In march 1993 peter holt and 21 partners bought the Spurs from Red McCombs for $75 million. McCombs had bought the team four years earlier for $47 million. At the moment, the Spurs play in the Alamo- dome, which has only 32 luxury suites and 3,172 club seats, and where the capacity is 34,215—the most in the NBA. The team keeps most of the arena revenue and pays rent equal to 6 percent of gate receipts. Still, Holt wants a new basketball-only arena (the Alamodome was designed to accomodate football, and the occasional college game is played there). So far his efforts to create a special tax increment financing district or call a referendum on a sales tax increase to finance it have been rebuffed.

To support his assertion that he needs a new facility, Holt says his team lost $1.9 million during the 1997-98 season. Take that claim with a cube of salt. First, two of Holt’s partners are Aramark and Clear Channel Communications. Aramark also happens to be the concessionaire and caterer at the Alamodome, and Clear Channel—part-owned by McCombs—owns the Spurs’ English-language radio broadcaster, WOAI-AM. WOAI can offer below-market rights fees to the Spurs so as to lower the team’s income and then make other arrangements to compensate Holt. Similarly, Aramark can claim a larger share of concessions sales, thereby reducing team income. Another partner is a bank holding company, and similar deals can be cut with the team’s debt. Second, Holt and his partners may receive healthy compensation for advising management, serving on the board, or capitalizing team operations with their loans rather than paid-in capital. Third, the $13.3 million average annual increase in the NBA’s per team national television revenue kicked in for the 1998-99 season, and the new labor agreement will provide a further fillip to the team’s bottom line. Of course, whatever the Spurs’ net income may be, Holt and his partners would always like it to be larger.

Without a new arena, the Spurs’ revenues should be around $70 million and rising.
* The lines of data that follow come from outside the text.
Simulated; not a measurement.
{"formula": "VMoN2", "space_group": "P6_3/mmc", "property": "electron–phonon coupling and superconductivity", "method": {"name": "An attempt at harmonic phonons and their coupling to the electrons by linear response in r²SCAN, without spin–orbit coupling, and then at the isotropic Eliashberg equations, with an assumed μ* of 0.13, the conventional value (arXiv:cond-mat/9604124), which we take at the phonons' root mean square energy", "program": "dft", "known_error": "In our tests on 39 superconductors it gave 0.3 to 5.5 times the measured transition temperature, and typically 1.3 times, on 20 its λ was typically 1.5 times the value inferred from experiment, and a few metals that hardly superconduct, or don't, got transitions of up to 12 K."}, "notes": ["In our test, V and two compounds of Ni got three to five times their measured transitions, and other crystals that are rich in V, Cr or Ni may too.", "The remaining notes are on the crystal's structure and ground state.", "r²SCAN can give a metal moments that are too large, or that the real one lacks, and can choose the wrong order."], "caution": "Some of these results are doubtful; see the notes after them.", "structure": {"cell": {"a": 2.845, "c": 10.847}, "sites": [["V", "2a", 0, 0, 0], ["Mo", "2b", 0, 0, 0.25], ["N", "4f", "1/3", "2/3", 0.1238]], "relaxed_in": "r²SCAN", "starting_structure": "a guess, made by putting other elements into another crystal's structure, and relaxing or resizing it with learned potentials"}, "values": {"electron_phonon_coupling_lambda": null, "superconducting_temperature_K": null}, "ground_state": {"method": "r²SCAN", "program": "dft", "energy_above_hull_meV_per_atom": 38, "magnetic_order": "antiferromagnetic"}, "notes_on_the_results": {"notes": ["No value is given. The ground state has moments, which a run in PBEsol didn't keep, and this calculation is of the crystal without them.", "The run's numbers follow all the same. They may be far off.", "The DFT code relaxed the crystal again in r²SCAN, where its volume is 1.8% smaller. Linear response gave its harmonic phonons and their coupling to the electrons, on a mesh that stands for a supercell 11 Å wide. The electrons' smearing of 0.4 eV, with which the phonons were calculated, can hide a weak charge-density wave. For the sums over the Fermi surface, the phonons and their coupling were interpolated onto a much denser mesh.", "Coupling: λ = 0.93, with 0.46 states per eV per atom at r²SCAN's Fermi level. The density of states is averaged over much less than 0.1 eV, and a mean over that range differs from it. The phonons that couple have a logarithmic mean of 22.6 meV and a root mean square of 34.5 meV, so λ⟨ω²⟩ = 1108 meV². That product goes inversely as the mass of the atoms that move, so it weighs light atoms most, and compares the strength of scattering only between crystals of like masses. The highest phonon is 78.5 meV.", "Phonons under 21.8 meV give half of λ. By wavevector, the 27% of the zone that couples most strongly gives half. The three lowest of the 24 branches give 59%. By the atoms that move, V gives 0.62, Mo gives 0.13 and N gives 0.18.", "Transition: the isotropic Eliashberg equations give 12.6 K with an assumed repulsion of μ* = 0.13 at the phonons' root mean square energy, 15.6 K with 0.10 and 10.0 K with 0.16. McMillan's formula gives 13.7 K, and Allen and Dynes's 14.5 K.", "The anisotropic equations, which let the gap vary over the Fermi surface as it can in a clean crystal, and follow the density of states away from the Fermi level, give 14.3 K. At a quarter of that temperature, the middle 90% of the states at the Fermi level have gaps of 1.24 to 2.97 meV, a spread of 79% of their mean.", "The coupling makes the electrons 1 + λ = 1.93 times as heavy, and with that their heat capacity over the temperature is γ = 8.45 mJ/(mol K²) per formula unit. The bands alone give a plasma energy of E = 5.4 eV and a Fermi speed of v = 0.47 × 10⁶ m/s, in the mean over directions. Without defects, the London penetration depth is then ħc√(1 + λ)/E = 51 nm. Mitrović's fit gives a superconducting gap of Δ = 2.05 meV for the isotropic transition, and so a coherence length of ħv/(πΔ(1 + λ)) = 25.1 nm.", "With an eighth of the points on the mesh for the Fermi surface, λ comes out within 1%, and the transition within 0.1 K. The full mesh's density of states is within 3% of the converged one. The phonons' own mesh wasn't refined.", "The remaining notes are on the crystal's structure and ground state.", "In its magnetic order, a distortion shifts atoms by up to 0.01 Å, which is averaged out in the structure that is given."]}, "run_times": {"this_property": ["r²SCAN single point, 2 runs (8 atoms): 4 s (192 k-points) and 9 s (1,620 k-points) on 4 vCPUs (Intel Xeon).", "r²SCAN relaxation (8 atoms, 676 k-points, 6 steps): 11 s on 4 vCPUs (Intel Xeon).", "r²SCAN DFPT electron–phonon coupling with its ground state, Boltzmann resistivity and Eliashberg equations (8 atoms, 864 k-points, 32-point q-mesh, 16,384-point fine k- and q-mesh): 11 min on 60 vCPUs (Intel Xeon).", "Together these used 11 vCPU-hours."]}}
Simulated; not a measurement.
{"formula": "TlH2PO4", "space_group": "P2_1/c", "property": "orbital make-up of the electronic states", "method": {"name": "r²SCAN, with Löwdin's projections of the states", "program": "our DFT code", "known_error": "In our tests on 61 crystals, our DFT code and VASP agreed within 0.05 eV on a centre and 1 point on a share nine times in ten, but another choice of orbitals often changes a share by 10 to 60% of itself, and typically moves a centre by 0.1 eV, or by 0.3 for an early metal's d and 0.7 for a metal's p."}, "notes": ["Our DFT code projects the states on free atoms' orbitals, made orthogonal by Löwdin's method, and our own script averages over energy, so counts and shares are approximate.", "A shell's centre is the mean energy of the middle 80% of its filled states, over all its element's atoms, and its marks are the means around their 10% and 90% points. Its count includes its share of the bonds, so a formally empty shell has one too.", "What a shell has below the lowest energy that is counted, as in the 2s bands of N, O and F, is left out, so its count can be short.", "Energies are from the valence-band top, and states are counted down to −12 eV, or −17 for Tl 6s. A shell may have gaps between its marks, so its centre is a mean and needn't be a level. Weight in a distant band can pull a mark far out, and the centre too.", "The shares of the highest filled and the lowest empty state are means over any states that are degenerate with them. Those within 0.3 eV can differ, since a flatter band nearby can outweigh that state.", "The rest of the states lies in shells that aren't named, such as most elements' outer s, or in no orbital, as between the atoms.", "These states are calculated without spin–orbit coupling, which would split Tl 6p.", "The remaining notes are on the crystal's structure and ground state.", "The gap in r²SCAN is typically 20 to 30% too narrow, by our tests.", "With spin–orbit coupling a gap in r²SCAN is usually too narrow, so it needn't be nearer the real one than the gap without."], "caution": "The crystal's structure or ground state is in some doubt; see the notes after the results.", "structure": {"cell": {"a": 6.49, "b": 4.51, "c": 14.058, "beta": 92.95}, "sites": [["Tl", "4e", 0.231, 0.0166, 0.3712], ["H", "2a", 0, 0, 0], ["H", "2b", 0.5, 0, 0], ["H", "4e", 0.2634, 0.5264, 0.1827], ["P", "4e", 0.2642, 0.5155, 0.6207], ["O", "4e", 0.1182, 0.6589, 0.5438], ["O", "4e", 0.162, 0.2275, 0.1761], ["O", "4e", 0.3341, 0.7287, 0.192], ["O", "4e", 0.4599, 0.102, 0.0755]], "relaxed_in": "r²SCAN", "starting_structure": "a calculated one from the Materials Project"}, "values": {"filled_shells": {"Tl 6s": {"electrons_per_atom": 1.9, "centre_eV": -2.08, "lower_mark_eV": -4.6, "upper_mark_eV": -0.3}, "Tl 6p": {"electrons_per_atom": 0.4, "centre_eV": -2.83, "lower_mark_eV": -5.3, "upper_mark_eV": -0.9}, "H 1s": {"electrons_per_atom": 0.4, "centre_eV": -7.79, "lower_mark_eV": -9.5, "upper_mark_eV": -4.3}, "P 3p": {"electrons_per_atom": 1.1, "centre_eV": -5.35, "lower_mark_eV": -8.1, "upper_mark_eV": -2.8}, "O 2p": {"electrons_per_atom": 5.0, "centre_eV": -3.05, "lower_mark_eV": -7.5, "upper_mark_eV": -0.7}}, "shares_within_0.3_eV_of_the_valence_band_top_percent": {"O 2p": 64, "Tl 6s": 32, "Tl 6p": 1, "the rest": 2}, "shares_within_0.3_eV_of_the_conduction_band_bottom_percent": {"Tl 6p": 84, "O 2p": 5, "P 3p": 1, "Tl 6s": 1, "the rest": 9}, "shares_of_the_highest_filled_state_percent": {"O 2p": 63, "Tl 6s": 34, "Tl 6p": 1, "the rest": 2}, "shares_of_the_lowest_empty_state_percent": {"Tl 6p": 84, "O 2p": 4, "P 3p": 1, "Tl 6s": 1, "the rest": 10}}, "ground_state": {"method": "r²SCAN", "program": "our DFT code", "energy_above_hull_meV_per_atom": 6, "magnetic_order": "none"}, "notes_on_the_results": {"notes": ["The remaining notes are on the crystal's structure and ground state.", "The crystal lies 6 meV per atom above another structure of this formula, a measured one (COD 2103432) in space group P-1."]}, "run_times": {"this_property": ["Our DFT code, r²SCAN single point with density of states (32 atoms, 72 k-points, 432-point k-mesh for the density of states): 49 s on 16 vCPUs (AMD EPYC)."]}}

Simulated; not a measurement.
{"formula": "Pr2(HPO3)3·H2O", "space_group": "P2_1/c", "property": "refractive index and optical absorption", "method": {"name": "r²SCAN by independent particles, moved to HSE06's gap, without excitons, local fields, phonons or spin–orbit coupling", "program": "our DFT code", "known_error": "We have no test with 4f electrons held in the core, and in our tests on 54 other crystals with direct gaps over 1.2 eV, it missed the refractive index measured below the gap by 3% on average."}, "notes": ["The 4f electrons of Pr are held in the core, so every transition from or to them is missing, and the real crystal can absorb light below these onsets.", "The onsets share the error of HSE06's gap. In our tests on 19 crystals other than halides to which it gave over 6 eV, HSE06 missed the measured gap, mostly an edge of absorption, by 0.65 eV on average, and was usually too narrow.", "Coordinates of k are in the reciprocal axes of the conventional cell.", "The remaining notes are on the crystal's structure and ground state.", "Pr is calculated as trivalent, with its 4f electrons held in the core, so their moment and levels are left out. Its PAW file is pslibrary's, regenerated with an added f projector that was set by agreement with VASP.", "Pr's filled 4f level can really lie above the anions' bands, and narrow the gap greatly.", "The gap in r²SCAN is usually too narrow, unless a real 4f level lies inside it."], "values": {"refractive_index_at_long_wavelengths": 1.67, "electronic_permittivity": 2.78, "refractive_index_at_589_nm": 1.68, "refractive_index_at_589_nm_by_polarisation": {"along b": 1.67, "at 3° from c": 1.68, "nearly perpendicular to the bc plane": 1.71}, "birefringence_at_long_wavelengths": 0.04, "birefringence_at_589_nm": 0.042, "abbe_number": 63, "onset_of_direct_absorption_at_1_per_μm_eV": 7.47, "onset_above_band_gap_eV": 0.04, "onset_of_direct_absorption_at_10_per_μm_eV": 7.94, "direct_absorption_at_589_nm_per_μm": 0, "efficiency_of_an_ideal_solar_cell_0.5_μm_thick_by_direct_absorption_percent": 0.0}, "structure": {"cell": {"a": 9.631, "b": 8.043, "c": 13.609, "beta": 113.49}, "sites": [["Pr", "4e", 0.0903, 0.2131, 0.462], ["Pr", "4e", 0.317, 0.079, 0.2676], ["H", "4e", 0.1439, 0.7453, 0.3336], ["H", "4e", 0.2788, 0.0714, 0.83], ["H", "4e", 0.3056, 0.7296, 0.5212], ["H", "4e", 0.3606, 0.0308, 0.7516], ["H", "4e", 0.4972, 0.1074, 0.0204], ["P", "4e", 0.0447, 0.6158, 0.3286], ["P", "4e", 0.2679, 0.6951, 0.1], ["P", "4e", 0.4446, 0.2488, 0.0542], ["O", "4e", 0.057, 0.1681, 0.1144], ["O", "4e", 0.061, 0.0883, 0.2897], ["O", "4e", 0.14, 0.0362, 0.8796], ["O", "4e", 0.1444, 0.564, 0.0445], ["O", "4e", 0.1925, 0.6719, 0.6434], ["O", "4e", 0.3361, 0.1894, 0.1053], ["O", "4e", 0.3451, 0.1167, 0.7974], ["O", "4e", 0.3431, 0.1556, 0.453], ["O", "4e", 0.4115, 0.6181, 0.1809], ["O", "4e", 0.4179, 0.66, 0.8707]], "relaxed_in": "r²SCAN", "starting_structure": "a calculated one from the Materials Project"}, "ground_state": {"method": "r²SCAN", "program": "our DFT code", "energy_above_hull_meV_per_atom": 29, "magnetic_order_without_4f_moments": "none"}, "notes_on_the_results": {"notes": ["Every transition is moved up by 1.19 eV, which makes the least direct gap 7.45 eV, as in HSE06. That is also its band gap, to within 0.02 eV.", "The transition across r²SCAN's least direct gap, at the zone-boundary point k = (0.5, 0, 0), is forbidden or nearly so: its Kane energy 2|p|²/m is under 0.01 eV. The first transition at that point whose mean Kane energy is 1 eV or more lies 0.83 eV higher.", "Some polarisation reaches 1 per μm at 7.46 eV, and at 7.58 eV all of them do, a spread of 0.12 eV. The first polarisation lies along b and the last at 9° from c, 90° apart.", "Up to 14 eV, the mean ε₂, smoothed by 0.1 eV, has a peak of 4.0 at 10.0 eV."]}, "run_times": {"this_property": ["Our DFT code, HSE06 single point with band energies (80 atoms, 9 k-points, bands at 7 k-points): 11 min on 32 vCPUs (AMD EPYC).", "Our DFT code, r²SCAN single point with independent-particle optics (80 atoms, 18 k-points, 475 bands, k·p interpolation between the k-points): 92 s on 16 vCPUs (AMD EPYC).", "Our DFT code, r²SCAN single point with independent-particle optics (80 atoms, 18 k-points, 1 k-point for the optics, 192 empty bands): 48 s on 16 vCPUs (AMD EPYC).", "Together these used 6.7 vCPU-hours."]}}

Their 1999 NBA championship will certainly deepen their fan base and increase the growth of team revenue. Their value today is perhaps $185 million.

The Dallas Stars

The stars are owned by tom hicks and are part of the new arena deal with the Mavericks. Hicks bought the Stars in 1995 for $85 million. Forbes estimates that they were worth $118 million at the end of 1998, but the synergies with Hicks’s emerging sports and media empire and the new $300 million American Airlines arena will lift the team’s value considerably. Winning the 1999 Stanley Cup will also help.

One important hurdle for the Stars will be the resolution of the NHL’s economic woes. The league’s diminutive national TV package and the absence of revenue sharing among the teams have created financial difficulties for several small-market teams. Until these problems are resolved at the league level, it is unlikely that the Stars’ value will exceed $160 million.